WHAT YOU SHOULD DO
Please report how many lines in the records below contain the word "monoclinic", giving only that number.

Excerpts from a dataset
Calculated properties

At the DFT-r2SCAN level, TaNbN2 (#6) (+1% uniaxial strain along [100]) shows a cell length a of 5.273 Å, a b lattice parameter of 2.908 Å, a cell parameter along the c axis of 9.010 Å, a density ρ of 10.88 g/cm^3, an average nearest-neighbor distance of 2.081 Å and a shortest Nb–X distance (X in the first shell) of 2.172 Å.
At the PBE+D3(BJ) level, MoSeTe (#156) (+1.5% biaxial strain in the (0001) plane) shows a cell length a of 3.436 Å, a cell parameter along the c axis of 26.26 Å, a density ρ of 7.485 g/cm^3, an average nearest-neighbor distance of 2.621 Å, a shortest Mo–X distance (X in the first shell) of 2.552 Å and a maximum distance from Mo to its first-shell neighbors of 2.715 Å.
According to DFT-PBE, SrMn9P5 (#194) has a cell length a of 6.813 Å and a cell parameter along the c axis of 10.00 Å.
According to DFT-PBE, La2FeAlO6 (#123) has a cell length a of 3.818 Å, a cell parameter along the c axis of 7.712 Å, a density ρ of 6.745 g/cm^3 and an average nearest-neighbor distance of 2.063 Å.
According to rev-vdW-DF2, AlSb2BiTe5 (#156) has a cell length a of 4.335 Å, a cell parameter along the c axis of 17.35 Å, a density ρ of 6.571 g/cm^3 and an average nearest-neighbor distance of 3.041 Å.
At the DFT-PBEsol level, layered perovskite Li2La2Ti3O10 (+1% biaxial strain in the (110) plane) shows a cell length a of 3.843 Å, a cell parameter along the c axis of 26.51 Å, a density ρ of 5.049 g/cm^3, an average nearest-neighbor distance of 1.982 Å, a shortest Ti–X distance (X in the first shell) of 1.778 Å and a maximum distance from Ti to its first-shell neighbors of 1.964 Å. Experiment gives unstrained Li2La2Ti3O10 (I4/mmm) a = 3.83, c = 26.56 Å (powder X-ray diffraction).
At the DFT-r2SCAN level, TaWCo4 (#187) shows a cell length a of 4.673 Å, a cell parameter along the c axis of 7.637 Å, a density ρ of 13.81 g/cm^3 and an average nearest-neighbor distance of 2.455 Å.
According to DFT-PBEsol, GdCoAgB2 (I-4m2) (at 16 GPa) has a cell length a of 3.598 Å, a cell parameter along the c axis of 8.918 Å, a density ρ of 9.946 g/cm^3, an average nearest-neighbor distance of 2.133 Å, a shortest Ag–X distance (X in the first shell) of 2.257 Å and a maximum distance from Ag to its first-shell neighbors of 2.257 Å.
According to DFT-PBE, γ′-Fe4C (#221) (spins ferromagnetic) has a cell length a of 3.781 Å, a density ρ of 7.232 g/cm^3 and an average nearest-neighbor distance of 2.047 Å.
At the DFT-PBE level, PdCo5 (#187) shows a cell length a of 2.574 Å, a cell parameter along the c axis of 12.34 Å, a density ρ of 9.401 g/cm^3 and an average nearest-neighbor distance of 2.480 Å.
According to DFT-PBEsol, Ge7Si5 (#8) (-3.6% biaxial strain in the (001) plane) has a cell length a of 12.61 Å, a b lattice parameter of 3.809 Å, a cell parameter along the c axis of 11.35 Å, a density ρ of 4.348 g/cm^3, an average nearest-neighbor distance of 2.349 Å and a shortest Ge–X distance (X in the first shell) of 2.351 Å.
At the DFT-r2SCAN level, HfPbGeSiO8 (#2) shows a cell length a of 4.645 Å, a b lattice parameter of 5.514 Å, a cell parameter along the c axis of 5.516 Å, a density ρ of 7.864 g/cm^3 and an average nearest-neighbor distance of 1.868 Å.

When a N substitutional on O (site 2 of 5) in ordered Cd0.4Zn0.6O in Cm (1 in 15) is calculated with MACE-MPA-0+D3(BJ) (machine-learned potential), the substitution energy is 4.19 eV.
When a B substitutional on Si (site 2 of 2) in ordered Ge1.5Si1.5N4 in C2 (1 in 6) is calculated with MACE-MPA-0 (machine-learned potential), the substitution energy is 2.16 eV.
When a C substitutional on N (next to 4 Ge) in ordered Ge2.5Si0.5N4 in R-3m (1 in 16) is calculated with PBE+D3 (remark: doubtful: it includes the strain energy of another functional's geometry), the substitution energy is 3.09 eV.
We ran DFT (LDA) on a Rb substitutional on K in KCl in Pm-3m (1 in 16) and found that its substitution energy is 0.02 eV.
When an Al substitutional on Ga in YTi2Ga4 in I4/mmm (1 in 16) is calculated with DFT-r2SCAN, the substitution energy is 0.20 eV.
When a Br substitutional on S in MoSTe in P-3m1 (1 in 8) is calculated with MACE-MPA-0+D3(BJ) (machine-learned potential), the substitution energy is 0.51 eV.
When an In substitutional on Cd (site 2 of 2) in CdZn2O3 in P3m1 (1 in 6) is calculated with revPBE+D3(BJ) (remark: doubtful: it includes the strain energy of another functional's geometry), the substitution energy is -1.29 eV.
When a P substitutional on S in HfSTe in P3m1 (1 in 9) is calculated with PET-OMat-S (machine-learned potential) (remark: doubtful: it includes the strain energy of another functional's geometry), the substitution energy is 1.54 eV.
Calculated properties

[DFT-PBEsol] BaPb3S4 (space group Cmmm): compression modulus = 56 GPa
[MACE-MPA-0 (machine-learned potential)] FePb2SeTe2 (space group #12): compression modulus = 41 GPa
[PET-OMat-S (machine-learned potential)] MgY2Ni4Ge3 (space group #115): compression modulus = 109 GPa
[EAM (force field)] WTiCo8Al2 (space group #156): compression modulus = 153 GPa
[PET-OMat-S (machine-learned potential)] MgCo2Pd9 (space group I4/mmm): compression modulus = 145 GPa
[PET-OMat-S (machine-learned potential)] Cr2Hf2C3 (space group C2/m): compression modulus = 227 GPa
[hybrid DFT (HSE06)] FeAl6Ge2 (space group #189): compression modulus = 94 GPa
[rVV10] Pd2Te3 (space group #166): compression modulus = 64 GPa
[PET-MAD-S 1.6 (machine-learned potential)] Ti8Ge (space group I4/mmm): compression modulus = 99 GPa
[DFT-PBEsol] Fe3Rh (space group #225): compression modulus = 204 GPa
[optB86b-vdW] Sc2IrCu (space group #225): compression modulus = 134 GPa
[PET-OMat-S (machine-learned potential)] Mn4P3 (space group #12): compression modulus = 134 GPa
[PET-OMat-S (machine-learned potential)] ZrIr2Si (space group #63): compression modulus = 223 GPa
[SevenNet-0 (machine-learned potential)] Sc2GeS4 (space group #227), in the Sc2GeSe4 lattice: compression modulus = 32 GPa
[PET-OMat-S (machine-learned potential)] CsNa2Bi (space group #166): compression modulus = 9 GPa
[r2SCAN+D3(BJ)] NS2 (space group #204): compression modulus = 15 GPa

Simulation summary

When BaSrSn4O6 (No. 38) is calculated with HSE06, the average electron effective mass is 0.23 m_0.

We ran PBEsol on Ga2Se2Te (No. 109) and found that its average electron effective mass is 0.35 m_0.

When C6H16Al2Cl4N2 (P-1) (at 1 GPa) is calculated with HSE06+D3(BJ), the average electron effective mass is 0.90 m_0.

We ran r2SCAN on YWN3 (No. 12) and found that its average electron effective mass is 0.46 m_0.

When Na2TlFeO4 (No. 10) is calculated with r2SCAN, the average electron effective mass is 0.49 m_0.

When MgBeSi2As4 (No. 82) is calculated with r2SCAN, the average electron effective mass is 0.38 m_0.

We ran r2SCAN+D3(BJ) on Ga5Al3Se7S (No. 156) (+1.5% shear strain between [11-20] and [0001]) and found that its average electron effective mass is 0.28 m_0.

When C10H4Cl5NO2S (No. 2) is calculated with r2SCAN+D3(BJ) (remark: doubtful), the average electron effective mass is 5.75 m_0.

formula	symmetry	functional	formation energy [eV/atom]	lab value
tetragonal SrLaMgNbO6	I-4	r2SCAN	-3.32	-
monoclinic CuSeO3 (copper selenite)	P21/c	r2SCAN+rVV10	-0.81	CuSeO3 (orthorhombic, Pbca): formation enthalpy -431.5 kJ/mol (298 K)
triclinic ZnIn2Te3Se	P1	r2SCAN+rVV10	-0.53	-
triclinic Sr3Ru2O9	P-1	r2SCAN	-2.00	-
tetragonal CeCoGeH	P4/nmm	r2SCAN	-0.62	-
trigonal LaFeN2	P3121	r2SCAN	-1.01	-
tetragonal Ba3NiON2	P4/mmm	r2SCAN	-1.23	-
trigonal NiSnTeO6	P-31c	r2SCAN+U	-1.45	-
Y-124 (Y-124)	-	r2SCAN	-1.90	-
tetragonal Ag3AsSe4	I-42m	r2SCAN+rVV10	-0.07	-
Hg3Se2S	Cc	r2SCAN+rVV10	-0.22	-
monoclinic YCl3 (yttrium chloride)	C2/m	r2SCAN+rVV10	-2.68	formation enthalpy -1000 kJ/mol (298 K, evaluated from experimental literature data)
ZnGeF6	R-3	r2SCAN	-2.65	-
spinel cadmium indate	-	r2SCAN	-1.70	-
cubic silver niobate	-	r2SCAN	-2.05	-
NaGeSbO5	C2/c	r2SCAN	-1.82	-
cubic Cd2Sb2O7 (cadmium pyroantimonate)	Fd-3m	r2SCAN	-1.55	-
orthorhombic ZnBeTe2	Pmn21	r2SCAN+rVV10	-0.48	-
orthorhombic CuGeIrS4	Imma	r2SCAN	-0.53	-
lacunar spinel GaMo4S8	F-43m	r2SCAN	-0.93	-
monoclinic CeHo3S6	P21/m	r2SCAN	-2.43	-
hexagonal Ba3Ta6Si4O26	P-62m	r2SCAN	-3.23	-
monoclinic Ag2HgSnSe2S2	C2	r2SCAN+rVV10	-0.28	-
rhombohedral Fr3In2Br9	R-3c	r2SCAN+rVV10	-1.51	-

Calculated properties

- ScTaO4 (Cmmm): SevenNet-l3i5 (machine-learned potential) bulk modulus 194 GPa
- MnOTe (Imm2, #44), biaxially strained by -1% in the (001) plane: DFT (PBEsol) density of states within about 0.4 eV of the Fermi level 0.461 states/eV per atom, largest spin moment on one atom 2.828 μB, energy relative to the unstrained cell 1.187 meV/atom, mean in-plane stress, positive in tension -0.919 GPa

DFT results

* amorphous SiO2 with 4.1 OH per nm², reaction [C2F3O2]* + Ru(EtCp)2 → EtCp* + [C2F3O2]Ru(EtCp) (Ru(EtCp)2 = bis(ethylcyclopentadienyl)ruthenium) at a full inhibitor layer of CF3COOH (bound by CF3COOH + OH* → C2O2F3* + H2O; 3.4 per nm²), 1.45 nm² cell: rev-vdW-DF2//r²SCAN+rVV10 (remark: not checked against measurements; crowded by its periodic images; from a constrained structure, not a true saddle; one patch of a glass that a learned potential made; the slab has a lower form) activation barrier relative to the adsorbed state 3.29 eV
* H-saturated Si(100)-2×1 (two H per dimer, one on each Si), reaction Si-H* + SiH3(NSi2H6) → Si-NSi2H6* + SiH4 (ligand's swap with surface hydrogen), A_cell = 1.18 nm²: RPBE//r²SCAN+rVV10 (remark: not checked against measurements; the saddle covers only part of the step) activation energy Ea measured from the adsorbed state 2.15 eV, transition-state energy relative to the separated reactants 2.50 eV, reverse barrier from the adsorbed products 1.81 eV, overall activation energy (maximum energy increase from any state to any later state, including desorption) 2.50 eV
Simulation summary

crystal	case	method	remark	result
H-passivated Si(001)-(2×1)	reaction Si2H6(g) + H* → SiH3* + SiH4(g) (exchange with a surface group; the two bonds swap partners) at a surface Ge atom next to Ge, surface cell area 2.36 nm²	HSE06-D3(BJ)//r2SCAN+rVV10	not checked against measurements	adsorption energy of the reactant before it reacts (negative values mean binding) -0.52 eV; reaction energy ΔE, separated reactants → separated products -0.50 eV; energy of the adsorbed products relative to the separated reactants, before desorption -0.81 eV; product desorption energy 0.31 eV
low-cristobalite SiO2(101) with 4.9 single silanol groups per square nanometre	reaction O-AlMe(OiPr)* + H → O-AlMe* + iPrOH (ligand's removal by a hydrogen atom; following O-H* + AlMe2(OiPr) → O-AlMe(OiPr)* + CH4; the grafted Al is bonded to one O and one OH of the surface), surface cell area 1.63 nm²	r2SCAN+rVV10	not checked against measurements	adsorption energy of the reactant before it reacts (negative values mean binding) -0.09 eV; reaction energy ΔE, separated reactants → separated products 0.99 eV; energy of the adsorbed products relative to the separated reactants, before desorption 0.31 eV; product desorption energy 0.68 eV
otherwise H-terminated Si(110)	reaction SiH2Cl2(g) → SiH2Cl* + Cl* (dissociative adsorption) at two top atoms that surface each other across a trough (bare Si and bare Si), surface cell area 1.25 nm²	rev-vdW-DF2//r2SCAN+rVV10	not checked against measurements	adsorption energy of the reactant before it reacts (negative values mean binding) -0.30 eV; reaction energy relative to the separated reactants -2.35 eV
Simulation summary

DLPNO-CCSD(T)/CBS//B3LYP-D4 plus ωB97M-V/SMD solvation gives the aqueous cleavage of the Si-O bond of Si(OH)F2-OSiH3 (a cluster model of SiO2) by NH2OH (by its O) (3 further explicit waters, etchant at 1 mol/L, associative path) (remark: this method missed its lab check) a largest free energy barrier at 25 °C measured from the reactants or any preceding on- or off-pathway minimum of 77.9 kJ/mol and a log10 of the Eyring rate constant per bond (s⁻¹) at 25 °C and 1 M etchant of -0.9.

RESULT OF THIS EXERCISE
4